(PROBLEM TO SOLVE)
Each line from the beginning of the entries below through the line that includes "With r²SCAN ΔSCF, we" must be returned exactly as given.

(DATASET ENTRIES)

Computed values

With ωB97M-V/SMD//B3LYP-D4 with 12 explicit outer waters, we obtain for the [Cd(C3H3N2)(H2O)5]⁺ cation in water (octahedral, singlet, ligand bound by 1 ring N; ligand, in any protonation state: pyrazole) a total charge on the outer waters from IAO population analysis of 0.33 e.
With r²SCAN ΔSCF, we obtain for an In atom (neighbours O at 2.07, 2.08, 2.12 and 2.15 Å; nearest metal Zn at 3.04 Å; 2.39 Å from the defect) at an O vacancy (charge +2; the missing O was bonded to 2 In and 1 Zn; nearest metals Zn at 2.0 Å, In at 2.4 Å, In at 2.5 Å, In at 3.4 Å and In at 3.5 Å) in amorphous 5:1:3 indium-gallium-zinc oxide (remark: not checked against measurements; a learned potential made the glass; without the cell's charged background, about 0.2 eV higher per unit of positive charge) an In 3d core-level shift (CLS) from the mean In binding energy in the pristine film of 0.76 eV.
With r²SCAN+rVV10 on rescaled rev-vdW-DF2 geometries, we obtain for Al substituting for one Si atom at a depth of 5.4 Å in Sc-terminated ScSi(010) (axes c < a < b) (remark: the same calculation in rev-vdW-DF2 missed its lab check on pure metals; run without spin, though it may be magnetic) a reaction energy ΔE for host + Al(s) → Al-substituted host + Si(s) of 0.92 eV.
With CCSD(T)//ωB97X-D3(BJ), we obtain for gas-phase dissociative attachment (e + HfF3(NH3) → F + HfF2(NH3)⁻, anion made up of weakly associated fragments) (remark: not checked against measurements) a 0 K thermochemical threshold energy of 6.44 eV.
Calculations on an O atom (bonded to 3 In and 1 Zn at 2.08 to 2.25 Å) in amorphous In-Ga-Zn oxide (In:Ga:Zn = 2:1:1) (defect-free, quenched sample 4) with LAK on r²SCAN geometries (remark: such values missed their lab check; a learned potential made the glass) yield a ¹⁷O C_Q of -2.46 MHz.
With PBEsol ΔSCF on r²SCAN+rVV10 geometries, we obtain for an O atom (bonded to C, and to Ru of the surface; one of 2 alike) of intact adsorbed CO2 on pristine RuAl (110) facet (coverage = 1.00/nm2) (remark: not checked against measurements) an O 1s BE shift (after adding the work function of the surface without adsorbates, reference: O attached to C in CO2 vapor) of -5.74 eV.
Calculations on the dissociative attachment of a free electron to CHF2O (gas phase, products CHF2⁻ and O) (parent molecule: difluoromethoxy radical) with r²SCAN-D4//ωB97X-D3(BJ) (remark: not checked against measurements) yield a 0 K thermochemical threshold energy of 3.84 eV.
Calculations on the reaction Ru(EtCp)* + H2 → RuH(EtCp)* + H* (with that H on an atom that held the fragment) on amorphous HfO2 surface with 6.7 OH groups per nm² after bis(ethylcyclopentadienyl)ruthenium reacts with O-H* to form O-Ru(EtCp)* and release ethylcyclopentadiene (slab cell with a surface area of 1.19 nm²) with optB88-vdW//r²SCAN+rVV10 (remark: not checked against measurements; one patch of a glass that a learned potential made; the reference surface relaxed to a lower form) yield an apparent activation energy relative to the separated reactants of 0.62 eV and a reaction energy before product desorption, relative to the separated reactants of 0.59 eV.
With transition-state theory on r²SCAN+rVV10 (no better than guessing on published processes), we obtain for the initial uptake of BCl3 with no inhibitor on bare Si(100), with buckled dimers (p(2×2)) versus amorphous Si2N2O with 1.7 NH2, 3.4 OH and 3.4 NH per nm² (under 10 Pa of precursor) (remark: this method missed its lab check on sticking probabilities; first steps on ideal surfaces, not a film's selectivity; one patch of a glass that a learned potential made; the limits are for a further step that takes 1 s or no time; the slab has a lower form; this approach missed its lab check on selectivity; uptake on bare Si may be too high) a lower-bound log10 uptake selectivity (rate on bare Si over rate on Si2N2O) at 500 °C of -1.3, a lower-bound log10 uptake selectivity (rate on bare Si over rate on Si2N2O) at 600 °C of -2.8, an upper limit on the base-10 logarithm of the ratio of precursor uptake rates on bare silicon versus Si2N2O at 500 °C of 0.1 and an upper limit on the base-10 logarithm of the ratio of precursor uptake rates on bare silicon versus Si2N2O at 600 °C of 0.2.
With HSE06-D3(BJ)//r²SCAN+rVV10, we obtain for the etch step (*O)SiF3 + PF3(g) → *OPF2 + SiF4(g) (PF3 breaking the last Si-O back bond; once the site has reacted with 2 HF) on OH-terminated amorphous SiO2 (4.1 OH nm⁻²) (initial coordination shell of the reacting Si: 3 F at 1.56, 1.57 and 1.57 Å plus 1 O at 1.60 Å, scissile bond 1.60 Å, supercell area 1.45 nm²) (remark: not checked against measurements; a better way to the gas may need less; one patch of a glass that a learned potential made; one site of one small amorphous model; the surface is metastable, as it has a lower form) a desorption energy E_des of the volatile product of 0.24 eV.
With DFT-PBEsol, we obtain for FeB-type YPt (r2SCAN-optimized geometry with lattice parameters b < c < a) a ⟨vF⟩ of 4.76 ×10⁵ m/s.
Calculations on the reaction O-[C3H9Si]* + MoCl5 → O-MoCl4* + [C3H9Si]Cl at a full inhibitor layer of (dimethylamino)trimethylsilane (bound by SiMe3(NMe2) + H* → SiC3H9* + C2H7N; 2.7 per nm²) on amorphous WO3 with 4.1 × 10¹⁴ OH/cm² (model of W native oxide) (lateral cell area 1.46 nm², under 10 Pa of gas) with transition-state theory on r²SCAN+rVV10 (remark: not checked against measurements; a surface atom is drawn up, over an unknown barrier; an unconfirmed saddle; one patch of a glass that a learned potential made; with estimated vibrations) yield a log10 of the forward prefactor in s⁻¹ at 400 °C, with the adsorbed state as the initial state of 11.1 and a log10 of the rate constant from the adsorbed state in s⁻¹ at 400 °C of -6.4.
With PBEsol on HSE06 geometries, we obtain for a carbon interstitial in 4H-silicon carbide (4H polytype, charge +1, spin 1/2, about C1 symmetry, nucleus: C with 4 Si at 1.84 to 1.90 Å, 2.79 Å from the atom with the most spin) a carbon-13 contact hyperfine coupling of 22.0 MHz, an axial component b of the carbon-13 hyperfine tensor (A∥ = a + 2b) of 4.37 MHz and a spin density integrated over the atom's Voronoi cell of 0.044 electrons.
Calculations on the gas-phase dissociation AlF3(NCMe) → AlF2(NCMe) + F (NCMe: acetonitrile) with B2GP-PLYP-D3(BJ)//ωB97X-D3(BJ) (remark: not checked against measurements) yield a BDE at 0 K of 7.13 eV.
With DFT-r2SCAN, we obtain for an In atom (bonded to 6 O; 2.92 Å from the defect) at interstitial H (charge +1; as a hydroxyl; nearest metals In at 2.6 Å, In at 2.7 Å, In at 2.8 Å, In at 2.9 Å and In at 3.0 Å) in amorphous InGaO_x (In/Ga = 3/1) (remark: not checked against measurements; a learned potential made the glass; includes a lasting rearrangement of the glass; without the cell's charged background, about 0.2 eV higher per unit of positive charge; with the core hole its sign may differ) an initial-state indium 1s core-electron binding energy minus its mean value in the film without defects of 0.49 eV and an initial-state In 1s core-level binding energy shift relative to the same atom in the defect-free structure of 0.22 eV.
Calculations on a-InGaZnO (In:Ga:Zn = 1:3:2) with one O atom replaced by F (Fermi energy at the conduction band edge, ½F2 and ½O2 reference states, O site formerly bound to Ga (1.84 Å), Zn (1.88 Å), In (2.22 Å)) with DFT-r2SCAN (remark: a learned potential made the glass; not checked against measurements; one site in one model) yield a formation energy in charge state +1 of -0.72 eV and a formation energy in charge state -1 of 0.55 eV.
Calculations on the reaction Sc(N(CH3)2)* → Sc(CH3NCH2)* + H* on Al/Sc-terminated Al3Sc(111) with harmonic transition-state theory on r²SCAN+rVV10//rev-vdW-DF2 (remark: the same calculation in rev-vdW-DF2 missed its lab check on barriers) yield a log10 of the forward rate coefficient in s⁻¹ at 200 °C of 3.5, a log10 of the forward rate coefficient in s⁻¹ at 300 °C of 5.2, a log10 of the forward rate coefficient in s⁻¹ at 400 °C of 6.4 and a log10 of the reverse rate coefficient in s⁻¹ per surface site at 300 °C, for unit coverages of the reacting species of 4.3.
Calculations on charge-compensated Er-doped tetragonal HfO2 (P42/nmc) with Er on 6.25% of cation sites and vacancies on 1.56% of O sites (epitaxially strained to the (001) plane of the polar phase at 0% biaxial strain, in its own lowest-energy orientation, single Hf30Er2O63 SQS) with r²SCAN+rVV10 (remark: the tetragonal cell is distorted, and is tetragonal only on average) yield a mean Born dynamical charge of Er of 3.94 e, a mean Born dynamical charge of Hf of 5.20 e and a mean Born dynamical charge of O of -2.60 e.
Calculations on the loss of one H atom from adsorbed CH3NH2 to the N/Ti-terminated TiN(100) surface, leaving CH3NH* and H* with r²SCAN+rVV10//rev-vdW-DF2 (remark: not checked against measurements) yield an energy of reaction with all species adsorbed separately of 0.56 eV.
Calculations on a complex of an oxygen interstitial and silicon substituting for gallium in IGZO (space group P2/m) (Ga and Zn ordered in rows, charge -1, on the O site with 2 Ga at 1.89 to 1.90 Å and 2 Zn at 1.99 to 2.34 Å, atom: Si with 5 O at 1.66 to 1.87 Å, part of the defect) with HSE06 ΔSCF on r²SCAN geometries (remark: such values missed their lab check; the frozen core may make Si's shifts 10 to 20% too large) yield a Si 2p core-level shift with respect to Si_Ga in the +1 charge state of -1.38 eV.
With rev-vdW-DF2, we obtain for the Langmuir–Hinshelwood step H2* + Cl* → HCl* + H* on Si-terminated tetragonal WSi2(112) (remark: this method missed its lab check) an activation energy Ea (reference: reactants adsorbed separately) of 1.19 eV.
With DFT-r2SCAN, we obtain for the Σ11 (332)[1-10] symmetric tilt grain boundary in diamond-cubic Ge (remark: may depend on the cell's size) a site-to-nucleus distance of the largest interstitial site of 2.76 Å.
Calculations on off-center O on the Si site in cobalt monosilicide (space group P213) with r²SCAN + defect scattering theory (remark: not checked against measurements; only the initial slope, as a whole at.% may add far less; it's magnetic in only some functionals; may not be converged with the cell's size) yield a dρ_0/dc (c → 0) of 1500 μΩ cm per at.%.
Calculations on PdF3 (space group R-3c) with RPBE//rev-vdW-DF2 (remark: not checked against measurements; counts from a falsely ferromagnetic state of an element; open d shells are described poorly without a U) yield a formation enthalpy of -1.16 eV/atom. As measured, PdF3 (R-3) has a formation enthalpy of -482 kJ/mol.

(TASK ANSWER)
Computed values

With ωB97M-V/SMD//B3LYP-D4 with 12 explicit outer waters, we obtain for the [Cd(C3H3N2)(H2O)5]⁺ cation in water (octahedral, singlet, ligand bound by 1 ring N; ligand, in any protonation state: pyrazole) a total charge on the outer waters from IAO population analysis of 0.33 e.
With r²SCAN ΔSCF, we obtain for an In atom (neighbours O at 2.07, 2.08, 2.12 and 2.15 Å; nearest metal Zn at 3.04 Å; 2.39 Å from the defect) at an O vacancy (charge +2; the missing O was bonded to 2 In and 1 Zn; nearest metals Zn at 2.0 Å, In at 2.4 Å, In at 2.5 Å, In at 3.4 Å and In at 3.5 Å) in amorphous 5:1:3 indium-gallium-zinc oxide (remark: not checked against measurements; a learned potential made the glass; without the cell's charged background, about 0.2 eV higher per unit of positive charge) an In 3d core-level shift (CLS) from the mean In binding energy in the pristine film of 0.76 eV.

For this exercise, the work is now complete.